Columbia International Affairs Online: Working Papers

CIAO DATE: 08/2010

Beyond Population: Everyone Counts in Development

Joel E. Cohen

July 2010

Center for Global Development

Abstract

This essay reviews some of the most important demographic trends expected to occur between 2010 and 2050, indicates some of their implications for economic and global development, and suggests some possible policies to respond these trends and implications. The interactions of population, economics, the environment, and culture are central. In the past decade, for the first time in history, old people outnumbered young people, urban people outnumbered rural people, and women of reduced fertility outnumbered women of high fertility. The century from 1950 to 2050 will have included the highest global population growth rate ever, the largest voluntary fall in the global population growth rate ever, and the most enormous shift ever in the demographic balance between the more developed regions of the world and the less developed ones.
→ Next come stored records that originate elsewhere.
| crystal | symmetry | case | theory | remark | result |
|---|---|---|---|---|---|
| ordered PdIn0.75Al0.25 | No. 123 | neutral Pd-on-In antisite defect (next to 1 Al, 5 In and 8 Pd), 32 atoms per supercell | N12 | - | near-Fermi-level density of states (DOS, window half-width ≈ 0.4 eV) 0.362 states/eV per atom |
| D022 Ga3Hf | No. 139 | In on the Ga site (site 2 of 2), sublattice concentration 1/27 | r2SCAN+SOC | doubtful: it includes the strain energy of another functional's geometry | substitution energy E_sub 0.43 eV |
| Ge2HfRh3 | No. 194 | Nb on the Hf site, sublattice concentration 1/6 | HSE06 hybrid DFT | - | near-Fermi-level density of states (DOS, window half-width ≈ 0.4 eV) 0.215 states/eV per atom |
| Cd4HgS3Te2 | No. 8 | - | r2SCAN+D4 | - | E_f -0.62 eV atom⁻¹ |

In the coming half century, according to most demographers, the world’s population will grow older, larger (albeit more slowly), and more urban than in the 20th century, but with much variance within and across regions. No one knows what numbers and demographic characteristics of humans are sustainable, but it is clear that the prodigious stain of a billion or so chronically hungry people at present results from recent and ongoing collective human choices, not biophysical necessities. Concrete policy options to respond to demographic trends include providing universal primary and secondary education, particularly education for global and household civility; eliminating unmet needs for contraception and reproductive health; and implementing demographically sensitive urban planning, particularly construction for greater energy efficiency and friendliness to older people.